Sports
Brain Dead
by Rex Clementine
Tuesday night the national cricket team’s status can only be summed up thus; brain-dead. Literally, everyone watching the match knew that Lakshan Sandakan that day was a spent force but Chamika Karunaratne was on a roll but no one seemed to be worried to pass the message onto captain Dasun Shanka. The end result was Sri Lanka snatching defeat from the jaws of victory.
For a man who humbled Pakistan in their own backyard not so long ago, Shanaka sadly was out of depth on Tuesday and was running out of ideas faster than Bandula Gunawardene.
Shanaka’s deputy Dhananjaya de Silva is equally at fault. He is the most experienced player in the side and he did not bother to speak to the captain on bowling changes and field placing. Into the bargain, he played a horror shot to get out and his body language is not sending the right signals. Dhananjaya is a laid back character and your assumptions on him could be wrong but he needs to be more proactive now that the team is thin on experience.
Sandakan was shocking. Serving up full tosses every over and then having little control. He bowled seven wides. He is a T-20 player and has had decent success in the shortest format of the game. The problem is that our selectors expect him to succeed in the 50 over format as well having seen his success in T-20s. That’s recipe for disaster. Sandakan has to spend a considerable amount of time with Piyal Wijetunga on his accuracy. Such a shame that someone who made his debut five years ago is struggling for accuracy and bowling like a schoolboy.

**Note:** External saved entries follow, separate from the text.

Calculated properties

[PBEsol] triclinic Hg₂Ag₂P₂Se₃S₅ in P1: directionally averaged hole effective mass (harmonic mean) = 0.784 m0, VRH shear modulus G = 17.40 GPa, polycrystalline Young's modulus (Hill) = 44.94 GPa, highest zone-center phonon frequency of the computed cell = 518.9 cm^-1, excess enthalpy over a mechanical mixture of Pc AgHgPS₄ and Pc AgHgPSe₄ = 0.293 meV atom⁻¹, νH = 0.292
[vdW-DF-cx] monoclinic Al₄N₃P in Pm: directionally averaged hole effective mass (harmonic mean) = 0.390 m0
[AM05] tetragonal VTlK₂Se₄ in I-42m: directionally averaged hole effective mass (harmonic mean) = 0.965 m0
[PBEsol] InAl2Sb3 in Imm2: directionally averaged hole effective mass (harmonic mean) = 0.130 m0, VRH shear modulus G = 25.99 GPa, polycrystalline Young's modulus (Hill) = 66.45 GPa, νH = 0.279, calculated Vickers hardness (empirical relation) = 3.924 GPa
[mBJ] monoclinic CsGeF₃ in P2₁/m (remark: doubtful): directionally averaged hole effective mass (harmonic mean) = 2.124 m0
[AM05] CdZn4Te5 in P3m1: directionally averaged hole effective mass (harmonic mean) = 0.296 m0
[HISS] orthorhombic Rb₄I₃BrF₄ in Amm2: directionally averaged hole effective mass (harmonic mean) = 1.222 m0, VRH shear modulus G = 5.14 GPa, polycrystalline Young's modulus (Hill) = 13.99 GPa, highest zone-center phonon frequency of the computed cell = 262.9 cm^-1, excess enthalpy over a mechanical mixture of I4/mmm RbBrF and I4/mmm RbIF = -8.428 meV atom⁻¹, νH = 0.362
[HLE17] InGa4P2As3 in R3m: directionally averaged hole effective mass (harmonic mean) = 0.128 m0
[r²SCAN] SnSi2Ge3N8 in Pm: directionally averaged hole effective mass (harmonic mean) = 1.427 m0, highest zone-center phonon frequency of the computed cell = 1009 cm^-1, excess enthalpy over a mechanical mixture of Pm SnSi₅N₈ and Pm SnGe₅N₈ = -2.970 meV atom⁻¹
[PBEsol] triclinic Pb₃PO₄F₃ in P1 (remark: doubtful): directionally averaged hole effective mass (harmonic mean) = 2.119 m0
[PBEsol] BaAlGaTe4 in P-42m: directionally averaged hole effective mass (harmonic mean) = 0.285 m0, highest zone-center phonon frequency of the computed cell = 325.2 cm^-1, excess enthalpy over a mechanical mixture of P4/nbm BaAl₂Te₄ and P4/nbm BaGa₂Te₄ = 1.077 meV atom⁻¹, VRH shear modulus G = 14.19 GPa, polycrystalline Young's modulus (Hill) = 35.76 GPa, νH = 0.260
[r²SCAN] orthorhombic InAgC₄P₂N₂ in Cmm2: directionally averaged hole effective mass (harmonic mean) = 2.197 m0
[r²SCAN] LiRhSe2 in R3m: directionally averaged hole effective mass (harmonic mean) = 1.684 m0
[LDA] CdAlAsO in Pca21: directionally averaged hole effective mass (harmonic mean) = 0.549 m0
[r2SCAN+rVV10] PtTeI2 in P21/m: directionally averaged hole effective mass (harmonic mean) = 0.624 m0
[PBEsol] monoclinic Pb₃SnSTe₂Se in Pm (remark: doubtful: the gap is so narrow that the bands may be inverted): directionally averaged hole effective mass (harmonic mean) = 0.149 m0
[HLE17] orthorhombic HgPt₃O₆ in Cmmm (remark: doubtful: the gap is so narrow that the bands may be inverted): directionally averaged hole effective mass (harmonic mean) = 0.814 m0
[r²SCAN] Ba2SnGeO6 in P21: directionally averaged hole effective mass (harmonic mean) = 3.584 m0, highest zone-center phonon frequency of the computed cell = 794.7 cm^-1, excess enthalpy over a mechanical mixture of P212121 BaGeO₃ and P212121 BaSnO₃ = 18.52 meV atom⁻¹
[r²SCAN] Li5VO5 in C2/m (remark: doubtful): directionally averaged hole effective mass (harmonic mean) = 1.500 m0
[WC] Zn2SiO4 in Cmmm (remark: doubtful): directionally averaged hole effective mass (harmonic mean) = 1.788 m0
[WC] rhombohedral KBrCl₂ in R-3m: directionally averaged hole effective mass (harmonic mean) = 1.702 m0
[PBEsol] rhombohedral ordered Sc₀.₅In₀.₅N in R-3m: directionally averaged hole effective mass (harmonic mean) = 0.408 m0, VRH shear modulus G = 110.3 GPa, polycrystalline Young's modulus (Hill) = 278.5 GPa, C11 = 385.3 GPa, C12 = 113.7 GPa
[N12] monoclinic Pb₂VI₆ in C2/m: directionally averaged hole effective mass (harmonic mean) = 1.647 m0, highest spin moment of any atom = 2.600 μ_B
[AM05] tetragonal HfCaN₂ in I-42d: directionally averaged hole effective mass (harmonic mean) = 1.298 m0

Many are faulting Dasun for bowling Sandakan’s full quota. It looks that Dasun was playing it safe. Nobody is going to blame him because he had backed his specialist bowler. It is however a blessing in disguise that this happened. Now Sandakan has nowhere to hide in the ODI format and needs to improve considerably if he is to make a comeback. Less said about his fielding the better.
There is also Bhanuka Rajapaksa, all talk and no show. He is another T-20 player who has been played in the wrong format. When the selectors kept half a dozen seniors out of the side, they said that they wanted more energy on the field. Well, look whom they have filled the side with. Apart from Bhanuka and Sandakan, there are other sloppy fielders like Avishka Fernando, Kasun Rajitha and Charith Asalanka. Rajitha was a disgrace and he alone gave away some 15 runs in the second ODI. Such a shame that all these players are young and they have not put in the hard yards on a discipline that Sri Lankans have been neglecting for quite a long time now.

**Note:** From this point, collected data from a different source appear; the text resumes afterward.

DFT results

RPBE on rescaled rev-vdW-DF2 geometries predicts that subsurface interstitial O under the Al/Ir-terminated IrAl(110) surface (2.0 O atoms/nm², most stable site 2.15 to 4.3 Å deep) (remark: the same calculation in rev-vdW-DF2 missed its lab check on pure metals; a whole plane shifted sideways, so it may depend on the slab's size) has an oxygen absorption energy from H2O gas with release of H2 gas (positive = endothermic) of 3.73 eV and a relative energy (on-surface oxygen taken as zero) of 3.74 eV.

r2SCAN+rVV10 on rescaled rev-vdW-DF2 geometries gives subsurface C_i below the stepped Mo(321) surface (energetically most favourable site up to 2.15 Å into the slab, at 1.8 C atoms per square nanometre) (remark: the same calculation in rev-vdW-DF2 missed its lab check on pure metals) an absorption energy E_abs (C from gaseous CH4 minus 2 H2, negative values exothermic) of 1.97 eV and a relative energy (on-surface carbon taken as zero) of 0.84 eV.

r2SCAN+rVV10 on rescaled rev-vdW-DF2 geometries predicts that subsurface interstitial O under the Ta(110) surface (1.6 O atoms/nm², most stable site 2.15 to 4.3 Å deep) (remark: the same calculation in rev-vdW-DF2 missed its lab check on pure metals) has an oxygen absorption energy from H2O gas with release of H2 gas (positive = endothermic) of -1.78 eV and a relative energy (on-surface oxygen taken as zero) of 1.20 eV.

RPBE on rescaled rev-vdW-DF2 geometries predicts that Cl absorbed interstitially just under the (100) surface of Rh (most stable subsurface site at depths of 2.15 to 4.3 Å, 1.7 Cl per nm²) (remark: the same calculation in rev-vdW-DF2 missed its lab check on pure metals; a host atom moved far off its site) has an E_abs of Cl (gas ref. HCl − 0.5 H2, exothermic negative) of 5.56 eV and a relative energy (on-surface chlorine taken as zero) of 6.52 eV.

BEEF-vdW on rescaled rev-vdW-DF2 geometries gives subsurface interstitial O under the Cu(110) surface (1.8 O atoms/nm², most stable site 2.15 to 4.3 Å deep) (remark: the same calculation in rev-vdW-DF2 missed its lab check on pure metals) an oxygen absorption energy from H2O gas with release of H2 gas (positive = endothermic) of 2.44 eV and a relative energy (on-surface oxygen taken as zero) of 1.67 eV.

rev-vdW-DF2 predicts that subsurface interstitial C under the Ru(10-10) surface (1.4 C atoms/nm², most stable site 2.15 to 4.3 Å deep) (remark: this method missed its lab check on pure metals) has an absorption energy E_abs (C from gaseous CH4 minus 2 H2, negative values exothermic) of 2.72 eV and a relative energy (on-surface carbon taken as zero) of 1.27 eV.

r2SCAN+rVV10 on rescaled rev-vdW-DF2 geometries predicts that interstitially dissolved H in the subsurface region of Al3Sc(111) terminated by Al and Sc (most stable subsurface site at depths of 2.15 to 4.3 Å, 1.1 H per nm²) (remark: the same calculation in rev-vdW-DF2 missed its lab check on pure metals) has a hydrogen absorption energy E_abs referenced to gas-phase 1/2 H2 (negative values are exothermic) of 0.45 eV and a relative energy (on-surface hydrogen taken as zero) of 0.98 eV.

RPBE on rescaled rev-vdW-DF2 geometries predicts that P absorbed interstitially just under the Si-terminated (112) surface of MoSi2 (tetragonal) (most stable subsurface site at depths of 2.15 to 4.3 Å, 1.2 P per nm²) (remark: the same calculation in rev-vdW-DF2 missed its lab check on pure metals; metastable, as a structure with a displaced host atom lies over 1 eV lower) has a solution energy of phosphorus with respect to gaseous PH3 less 3/2 H2 (exothermic negative) of 5.12 eV and a relative energy (on-surface phosphorus taken as zero) of 5.82 eV.

rev-vdW-DF2 predicts that subsurface interstitial B under the Al-terminated θ-CuAl2(001) surface (1.4 B atoms/nm², most stable site 2.15 to 4.3 Å deep) (remark: this method missed its lab check on pure metals) has a solution energy of boron with respect to gaseous BH3 less 3/2 H2 (exothermic negative) of 0.04 eV and a relative energy (on-surface boron taken as zero) of 0.19 eV.

r2SCAN+rVV10 on rescaled rev-vdW-DF2 geometries predicts that interstitially dissolved N in the subsurface region of NiSi(111) terminated by Ni and Si (axes b < a < c, 1.3 N atoms/nm², most stable site 2.15 to 4.3 Å deep) (remark: the same calculation in rev-vdW-DF2 missed its lab check on pure metals) has a solution energy of nitrogen with respect to gaseous NH3 less 3/2 H2 (exothermic negative) of 2.11 eV and a relative energy (on-surface nitrogen taken as zero) of 1.96 eV.

BEEF-vdW on rescaled rev-vdW-DF2 geometries gives subsurface interstitial C under the Ru/Si-terminated CsCl-type RuSi(110) surface (most stable subsurface site at depths of 2.15 to 4.3 Å, 1.4 C per nm²) (remark: the same calculation in rev-vdW-DF2 missed its lab check on pure metals) an absorption energy E_abs (C from gaseous CH4 minus 2 H2, negative values exothermic) of 3.51 eV and a relative energy (on-surface carbon taken as zero) of 1.05 eV.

Trevor Bayliss when he was Head Coach of Sri Lanka made training the day before the game optional. Some senior with 100 Test caps to their names skipped training. But some seniors like Kumar Sangakkara and Muttiah Muralitharan didn’t like it and trained. They were obsessed with training. The practice has been continued. Today, a Minod Bhanuka who had just walked into the side when it is announced that training is optional, skips training.
So is Bhanuka Rajapaksa. So is Charith Asalanka, whom they have identified as a future leader. That basically sums up our cricket. Players with huge egos. To put it in other words, small minds in big places.